Trainer Willie Mullins. Photo: Sportsfile

John Brennan

It shows you just how powerful Willie Mullins’s stable is, that a couple of bookmakers are offering prices about him having more winners at the 2022 Cheltenham Festival than Britain in three weeks’ time.

He did it last year, six successes to Britain’s five, but probably won’t do it this time around, with handicap victories going to be hard to find as the British handicapper clamps down on Irish horses coming over to run at jumps racing’s showpiece with the proverbial ‘stone in hand’.

Still Mullins, who welcomed the media to his Closutton stables this morning for a pre-Festival visit, will doubtless have one or two up his sleeve for the handicaps when the action starts on Tuesday, March 15.

He’ll also have potential stars for the championship races such as Dysart Dynamo, Sir Gerhard, Appreciate It, Energumene, Gallopin des Champs, Allaho, Al Boum Photo, Vauban and many others to go with them in a cracking team.

Those first two mentioned look like going head-to-head in the very first race against Nicky Henderson’s top British pair of Constitution Hill and Jonbon. It could be the race of the meeting if all four hold their ground and are not diverted elsewhere.

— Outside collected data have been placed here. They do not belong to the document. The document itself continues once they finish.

Machine-learning estimates, not calculations

[estimated r2SCAN+rVV10] tetragonal tin monoxide (001) covered by tantalum nitride (10-11) [P-6m2] (remark: this method failed a lab check: work of separation): work of separation W_sep = 1.81 J/m2
[estimated r2SCAN+rVV10] cubic barium fluoride (111) covered by cubic AuZn(111) (remark: this method failed a lab check: work of separation): work of separation W_sep = 0.86 J/m2
[estimated r2SCAN+rVV10] trigonal IrGe4(10-10) covered by hexagonal magnesium(0001): work of separation W_sep = 1.76 J/m2
[estimated r2SCAN+rVV10] hcp erbium(10-10) covered by tetragonal zirconium dihydride (101): work of separation W_sep = 2.31 J/m2
[estimated r2SCAN+rVV10] orthorhombic platinum tetrafluoride (110) covered by orthorhombic strontium zinc oxide (100): work of separation W_sep = 1.57 J/m2
[estimated r2SCAN+rVV10] silica(100) [P41212] covered by cubic Ta3Al2C(110) (remark: this method failed a lab check: work of separation): work of separation W_sep = 2.81 J/m2
[estimated r2SCAN+rVV10] I41/amd MoB(001) on I4/m Ti4O5(001): work of separation W_sep = 2.85 J/m2
[estimated r2SCAN+rVV10] R-3m PtCoO2(01-12) on R-3m B6P(10-11) (remark: this method failed a lab check: work of separation): work of separation W_sep = 2.9 J/m2
[estimated r2SCAN+rVV10] hexagonal palladium silicide (10-10) covered by hexagonal Hf3Al3C5(0001): work of separation W_sep = 3.25 J/m2
[estimated r2SCAN+rVV10] CrB-type nickel monoboride (111) covered by B2 ErMg(110): work of separation W_sep = 3.37 J/m2
[estimated r2SCAN+rVV10] hexagonal AuSn(10-10) covered by orthorhombic titanium digermanide (001): work of separation W_sep = 1.4 J/m2
[estimated r2SCAN+rVV10] C49 zirconium disilicide (021) covered by hexagonal hafnium(10-11): work of separation W_sep = 3.58 J/m2
[estimated r2SCAN+rVV10] cubic lanthanum antimonide (100) covered by cubic titanium nitride (100): work of separation W_sep = 0.91 J/m2
[estimated r2SCAN+rVV10] Fd-3m NdPt2(100) on Pm-3m FeCo(110): work of separation W_sep = 3.45 J/m2
[estimated r2SCAN+rVV10] Pna21 MgGeN2(010) on Fm-3m MgO(100): work of separation W_sep = 0.87 J/m2
[estimated r2SCAN+rVV10] cubic tantalum nitride (100) covered by L12 NbRh3(100): work of separation W_sep = 3.79 J/m2
[estimated r2SCAN+rVV10] α-Pt2Si(101) covered by L12 trinickel silicide (110): work of separation W_sep = 4.17 J/m2
[estimated r2SCAN+rVV10] orthorhombic GaO2H(100) covered by orthorhombic barium zinc fluoride (010): work of separation W_sep = 0.48 J/m2
[estimated r2SCAN+rVV10] orthorhombic bismuth metasilicate (100) covered by tetragonal magnesium hydride (101): work of separation W_sep = 1.66 J/m2
[estimated r2SCAN+rVV10] cubic sodium chloride (100) covered by cubic rubidium bromide (100): work of separation W_sep = 0.2 J/m2
[estimated r2SCAN+rVV10] tetragonal niobium tetratelluride (100) covered by tetragonal dizirconium silicide (001): work of separation W_sep = 2.89 J/m2
[estimated r2SCAN+rVV10] gallium(010) on K2NiF4-type strontium orthotitanate (001) (remark: this method failed a lab check: a work of adhesion's change between two substrates): work of separation W_sep = 0.82 J/m2
[estimated r2SCAN+rVV10] tetragonal ditantalum boride (101) covered by CrB-type tantalum monoboride (111): work of separation W_sep = 7.93 J/m2
[estimated r2SCAN+rVV10] Cmce Bi2TeO6(010) on Cmcm InPO4(011): work of separation W_sep = 1.22 J/m2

Estimated by a model fitted to DFT

estimated DFT-HSE06 predicts that an arsenic–selenium defect pair (As_O–Se_O) in α-Al₂O₃ has a binding energy of the complex ((As_O–Se_O)⁺³ from As_O⁺² + Se_O⁺¹, isolated defects minus complex) of 1.49 eV.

Estimated by a model fitted to DFT

| formula | theory | remark | work of separation [J/m²] |
|---|---|---|---|
| P63/mmc Zr2InN(0001) on Pnma CaSnO3(010) | estimated r2SCAN+rVV10 | this method failed a lab check: work of separation | 4.7 |
| Tb2O2Te(103) deposited on BaMg2P2(0001) | estimated r2SCAN+rVV10 | - | 0.93 |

Estimated by a model fitted to DFT

Within surrogate r²SCAN+rVV10, red lead (100) [Pbam] covered by tantalum phosphide (101) [I41md] (remark: this method failed a lab check: work of separation) is found to have a work of separation of 2.6 J m-2.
Surrogate-model predictions

| compound | theory | ideal work of separation [J/m²] |
|---|---|---|
| rhombohedral NiS(112̄0) on a fcc Ag(111) substrate | ML-r2SCAN+rVV10 | 1.43 |
| Pm-3m PrCd(110) on Fm-3m Pt(111) | ML-r2SCAN+rVV10 | 4 |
Estimates for ideal, clean interfaces

surrogate r²SCAN+rVV10 run on GaP(100)/Bi2TeO5(100) finished: work of separation = 0.69 J/m²
surrogate r²SCAN+rVV10 run on Ru(10-10)/RbTbS2(10-11) (remark: this method failed a lab check: work of separation) finished: work of separation = 1.38 J/m²
surrogate r²SCAN+rVV10 run on Ta2B(211)/In(001) finished: work of separation = 2.47 J/m²
surrogate r²SCAN+rVV10 run on Fm-3m ThGe(100) on Fd-3m TiW(110) [bcc (110)] finished: work of separation = 3.05 J/m²
surrogate r²SCAN+rVV10 run on YH2(110)/PdS(101) (remark: this method failed a lab check: work of separation) finished: work of separation = 2.85 J/m²
surrogate r²SCAN+rVV10 run on ScSb(100)/TiN(100) finished: work of separation = 1.16 J/m²
surrogate r²SCAN+rVV10 run on Cmcm Zr3AlN(010) on Pa-3 CuS2(110) finished: work of separation = 5.35 J/m²
surrogate r²SCAN+rVV10 run on Pd2Si(11-21)/trigonal GeO2(01-11) (remark: this method failed a lab check: work of separation) finished: work of separation = 2.03 J/m²
surrogate r²SCAN+rVV10 run on NiMnSb(100)/Zn(0001) finished: work of separation = 2.26 J/m²
surrogate r²SCAN+rVV10 run on F-43m NdPdBi(100) on Fm-3m NaBr(100) finished: work of separation = 0.38 J/m²
surrogate r²SCAN+rVV10 run on Tb(0001)/ZrNi3(10-11) finished: work of separation = 4.03 J/m²
surrogate r²SCAN+rVV10 run on Pt2Ge3(100)/Rb2HgO2(001) (remark: this method failed a lab check: work of separation) finished: work of separation = 0.48 J/m²
surrogate r²SCAN+rVV10 run on I4/mcm Ta2B(001) on P4/nmm LaSF(101) (remark: this method failed a lab check: work of separation) finished: work of separation = 1.96 J/m²
surrogate r²SCAN+rVV10 run on Pm-3m VTc(100) on P42/n Hf3Ge(100) finished: work of separation = 5.04 J/m²
surrogate r²SCAN+rVV10 run on Cmce Ga(001) on Fm-3m YB12(111) finished: work of separation = 2.61 J/m²
surrogate r²SCAN+rVV10 run on ZnGa2O4(100)/LaOF(100) finished: work of separation = 1.5 J/m²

Machine-learning estimates, not calculations

With estimated DFT (r2SCAN), we obtain for Sn migration by the interstitial mechanism in CaF2 (Fm-3m) (fluorite-type, charge +4) a migration barrier of 2.49 eV. Calculations on a Pt–Pd defect pair (Pt$_\text{Si}$–Pd$_\text{Si}$) in Si (elemental silicon) with ML-predicted hybrid DFT (HSE06) (remark: shallow levels aren't counted) yield a (2-/-) thermodynamic transition level above the valence band edge of 1.05 eV. With surrogate hybrid DFT (HSE06), we obtain for a Ni–vacancy defect pair (Ni$_\text{i}$–V$_\text{Al}$) in AlN (aluminium nitride) an E$_b$ (V$_\text{Al}^{0}$ + Ni$_\text{i}^{2+}$ ⇌ (V$_\text{Al}$–Ni$_\text{i}$)$^{2+}$, isolated defects minus complex) of 2.4 eV. Calculations on a Li–Li defect pair (Li$_\text{i}$–Li$_\text{i}$) in m-hafnium(IV) oxide with surrogate hybrid DFT (HSE06) yield an E$_b$ (Li$_\text{i}^{-}$ + Li$_\text{i}^{+}$ ⇌ (Li$_\text{i}$–Li$_\text{i}$)$^{0}$, isolated defects minus complex) of 0.75 eV. With ML-hybrid DFT (HSE06), we obtain for interstitial vanadium complexed with Sn replacing C in 3C-carborundum an E$_b$ (Fermi energy at mid-gap, isolated defects minus complex) of 0.66 eV. With ML-predicted hybrid DFT (HSE06), we obtain for a P–Ge defect pair (P$_\text{Ga}$–Ge$_\text{Ga}$) in GaP (gallium monophosphide) an E$_b$ (Ge$_\text{Ga}^{+}$ + P$_\text{Ga}^{2-}$ ⇌ (Ge$_\text{Ga}$–P$_\text{Ga}$)$^{-}$, isolated defects minus complex) of 0.77 eV. Calculations on a Cl–Cd defect pair (Cl$_\text{i}$–Cd$_\text{Al}$) in corundum (aluminum(III) oxide) with ML-estimated hybrid DFT (HSE06) (remark: shallow levels aren't counted) yield a (+/2+) thermodynamic transition level above the valence band edge of 0.27 eV. Calculations on Ba on Ce's site next to Na on Ce's site in ceria (CeO2) (Fm-3m) with ML-hybrid DFT (HSE06) yield an E$_b$ (neutral pair from neutral constituents, isolated defects minus complex) of 0.35 eV. With ML-estimated hybrid DFT (HSE06), we obtain for a Sn–Ga defect pair (Sn$_\text{Si}$–Ga$_\text{N}$) in sinoite (disilicon dinitride oxide) an E$_b$ (Ga$_\text{N}^{0}$ + Sn$_\text{Si}^{0}$ ⇌ (Ga$_\text{N}$–Sn$_\text{Si}$)$^{0}$, isolated defects minus complex) of 0.64 eV. Calculations on a W–Si defect pair (W$_\text{B}$–Si$_\text{B}$) in h-boron nitride (#194) with estimated hybrid DFT (HSE06) yield an E$_b$ (neutral pair from neutral constituents, isolated defects minus complex) of 1.49 eV. With ML-predicted hybrid DFT (HSE06), we obtain for a Ga–Fe defect pair (Ga$_\text{Hf}$–Fe$_\text{Hf}$) in HfZrO$_4$ (hafnium zirconate) (#7) (ordered alloy) (remark: shallow levels aren't counted) a (4-/3-) thermodynamic transition level above the valence band edge of 5.39 eV. Calculations on interstitial Cr diffusion in ZnSe (zinc monoselenide) (q=+2) with ML-predicted hybrid DFT (HSE06) yield a migration barrier of 0.69 eV. With ML-estimated DFT (r2SCAN), we obtain for interstitial As diffusion in ZrO$_2$ (zirconium(IV) oxide) (#14) (monoclinic, q=+1) a migration barrier of 2.69 eV. Calculations on a Na–C defect pair (Na$_\text{Sn}$–C$_\text{O}$) in tetragonal rutile tin(IV) oxide with ML-hybrid DFT (HSE06) yield an E$_b$ (Fermi energy at the conduction band edge, isolated defects minus complex) of 2.59 eV. With surrogate DFT (r2SCAN), we obtain for Y migration by the vacancy mechanism in Ni (Fm-3m) (fcc, on Ni's site, paired with a vacancy of Ni) a migration barrier of 1.55 eV. With ML-estimated hybrid DFT (HSE06), we obtain for a K–Li defect pair (K$_\text{i}$–Li$_\text{Si}$) in low quartz (silicon(IV) oxide) (remark: shallow levels aren't counted) a (0/+) thermodynamic transition level above the valence band edge of 1.19 eV.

These calculated values have been blurred a little, so none is exact

Task: estimate the approximate HSE06 result for hafnium at an aluminum site paired with a Si_Al substitution in wurtzite AlN (P63mc).
Answer: transition level below conduction band (+2/+1) 1.51 eV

Estimates for ideal, clean interfaces

formula	functional	work per unit area to separate the interface into two free surfaces [J/m^2]
PdHg(101) [P4/mmm]/TaSi2(10-11) [P6422] stack	ML-estimated r²SCAN+rVV10	2.52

Surrogate-model predictions

| Crystal | Method | Remark | W_sep [J m-2] |
|---|---|---|---|
| cubic RuAl(110) grown on cubic TmAu(110) | ML-predicted r2SCAN+rVV10 | - | 3.4 |
| P4/mmm CoPt(101) on R-3m KBiS2(10-14) | ML-predicted r2SCAN+rVV10 | this method failed a lab check: work of separation | 1.53 |
| rhombohedral KLaO₂(101̄4) grown on rhombohedral GeTe(112̄0) | ML-predicted r2SCAN+rVV10 | - | 0.48 |
| orthorhombic ScGe(001) grown on cubic V(111) | ML-predicted r2SCAN+rVV10 | - | 3.5 |
| orthorhombic Nb₃B₄(001) grown on orthorhombic Cu₃PSe₄(010) | ML-predicted r2SCAN+rVV10 | this method failed a lab check: work of separation | 2.98 |
| cubic InSb(110) grown on orthorhombic BaMgF₄(010) | ML-predicted r2SCAN+rVV10 | - | 0.21 |
| hexagonal CrSb(101̄0) grown on orthorhombic BaCO₃(001) | ML-predicted r2SCAN+rVV10 | this method failed a lab check: work of separation | 0.32 |
| Ba(110)/SrO(001) | ML-predicted r2SCAN+rVV10 | this method failed a lab check: a work of adhesion's change between two substrates | 0.45 |
| tetragonal Ti₄O₅(101) grown on cubic Yb(111) | ML-predicted r2SCAN+rVV10 | - | 2.3 |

So far, neither Mullins nor Henderson has given any hint that they are going to run any of the horses in a different race over the four days.

How good a race might the opener be then? Well, top trainer Gavin Cromwell who has won a Champion Hurdle with Espoir d’Allen and had Darver Star finish third in it, is thinking of running his novice, My Mate Mozzie, in the Champion Hurdle instead of taking on ‘the Big Four’ in the Supreme Novices Hurdle.

Cromwell reckons he might have a better chance of picking up place money with My Mate Mozzie in the Champion Hurdle than in this incredibly hot novice event.

All four top horses taking each other on will set the tone for a great week at jump racing’s ‘Olympics’, as Willie, Henry de Bromhead, Gordon Elliott and the rest of Ireland’s trainers send over their finest beasts to do battle in front of packed stands that were so empty last year.

Yes, the ‘Cheltenham Roar’ will be heard again, and it is now less than three weeks away.